* **Instructions**:
1 - List all the objectives in the text on multiple regression that begin with the word "Interpret".
2 - Decide whether each of these statements agrees with the text on multiple regression, answering yes or no and quoting the deciding words: (a) The alternative hypothesis is taken to be one-sided. (b) The simplest way to state the standard error formula is with matrices. (c) The sample averages converge to the population averages by the central limit theorem.

* **Extract provided**:
+ + +

Candidate’s objectives:

After completing this reading you should be able to:

- Construct, apply, and interpret hypothesis tests and confidence intervals for a single coefficient in a multiple regression.
- Construct, apply, and interpret joint hypothesis tests and confidence intervals for multiple coefficients in a multiple regression.
- Interpret the \(F\)-statistic.
- Interpret tests of a single restriction involving multiple coefficients.
- Interpret confidence sets for multiple coefficients.
- Identify examples of omitted variable bias in multiple regressions.
- Interpret the \({ R }^{ 2 }\) and adjusted \({ R }^{ 2 }\) in a multiple regression.

## Hypothesis Tests and Confidence Intervals for a Single Coefficient

This section is about the calculation of the standard error, hypotheses testing, and confidence interval construction for a single regression in a multiple regression equation.

### Standard Errors for the OLS Estimators

When dealing with a single regressor, the variance of the OLS estimator can be estimated by replacing sample variables for expectations, leading to the estimator, \({ \hat { \sigma } }_{ \hat { \beta } }^{ 2 }\). There is a convergence by these sample averages to the population averages, by the law of large numbers – according to the least squares assumption. The standard deviation of the sampling distribution of \({ \hat { \beta } }_{ 1 }\), is estimated by the standard the standard error of \({ \hat { \beta } }_{ 1 }\), \(\left( SE\left( { \hat { \beta } }_{ 1 } \right) \right) \), which happens to be the square root of \({ \hat { \sigma } }_{ \hat { \beta } }^{ 2 }\).

This concept can be extended further to multiple regression. Here, we can apply \(SE\left( { \hat { \beta } }_{ j } \right) \) in the estimation of the standard deviation of the \(j\)th regression coefficient’s OLS estimator \({ \hat { \beta } }_{ j }\). Matrices are the simplest form of stating the standard error formula.

### Hypothesis Tests for a single coefficient

Suppose that we are testing the hypothesis that the true coefficient \({ \beta }_{ j }\) on the \(j\)th regressor takes on some specific value \({ \beta }_{ j,0 }\). Let the alternative hypothesis be two-sided. Therefore, the following is the mathematical expression of the two hypotheses:

$$ { H }_{ 0 }:{ \beta }_{ j }={ \beta }_{ j,0 }\quad vs.\quad { H }_{ 1 }:{ \beta }_{ j }\neq { \beta }_{ j,0 } $$

This expression represents the two-sided alternative. The following are the steps to follow while testing the null hypothesis:

- Computing the coefficient’s standard error.

+ + +

* **Data section**:
Computed values

When tetragonal InLiO (P4/mmm) is calculated with AM05, the mean atomic volume is 13 A^3/atom.
When Ba4CaZr5O15 (Cmmm) (+1% uniaxial strain along [001]) is calculated with PET-OMat-S (machine-learned potential), the mean atomic volume is 15 A^3/atom.
When monoclinic ordered Ge₀.₂₅Si₀.₇₅ (Cm) (-3% isotropic strain within the (001) plane) is calculated with GFN1-xTB (tight binding), the mean atomic volume is 22 A^3/atom.
We ran SevenNet-0+D3(BJ) (machine-learned potential) on tetragonal ordered Hf₀.₅Zr₀.₅O₂ (I4̄m2) and found that its mean atomic volume is 14 A^3/atom.
When monoclinic VSn₃S₆Se₂ (P2/m) (-0.8% isotropic strain within the (001) plane) is calculated with PBE+D3(BJ), the mean atomic volume is 22 A^3/atom.
When monoclinic titanium orthosilicate (C2) (+0.5% isotropic strain within the (001) plane) is calculated with rigid-ion Morse (force field), the mean atomic volume is 20 A^3/atom.
We ran r²SCAN on BaSr2Hf3O9 (P4/mmm) and found that its mean atomic volume is 14 A^3/atom.
When unstrained HfO2 (P21/c) is measured, the volume is 11.53 Å³/atom (diffraction). When polar orthorhombic hafnia (Pca2₁) (uniaxially strained by +1% along [100]) is calculated with GGA-PBE, the mean atomic volume is 11 A^3/atom.
When trigonal Sr₃SnTi₂O₉ (P3̄m1) is calculated with MACE-MPA-0 (machine-learned potential), the mean atomic volume is 13 A^3/atom.
Experimentally, unstrained Fe3N (P6322) has a volume of 10.58 Å³/atom (diffraction). When ε-triiron nitride (+2% isotropic strain within the (112̄0) plane) is calculated with MACE-MPA-0 (machine-learned potential), the mean atomic volume is 10 A^3/atom.
We ran DFT-LDA on monoclinic RbKH₄N₂ (Pm) (uniaxially strained by +0.75% along [100]) and found that its mean atomic volume is 13 A^3/atom.
When Hf2SSe3 (P3m1) is calculated with rev-vdW-DF2, the mean atomic volume is 24 A^3/atom.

+ + +

* **Set of answers**:
1 -
- Interpret the \(F\)-statistic.
- Interpret tests of a single restriction involving multiple coefficients.
- Interpret confidence sets for multiple coefficients.
- Interpret the \({ R }^{ 2 }\) and adjusted \({ R }^{ 2 }\) in a multiple regression.

2 -
(a) No: "Let the alternative hypothesis be two-sided."
(b) Yes: "Matrices are the simplest form of stating the standard error formula."
(c) No: "There is a convergence by these sample averages to the population averages, by the law of large numbers"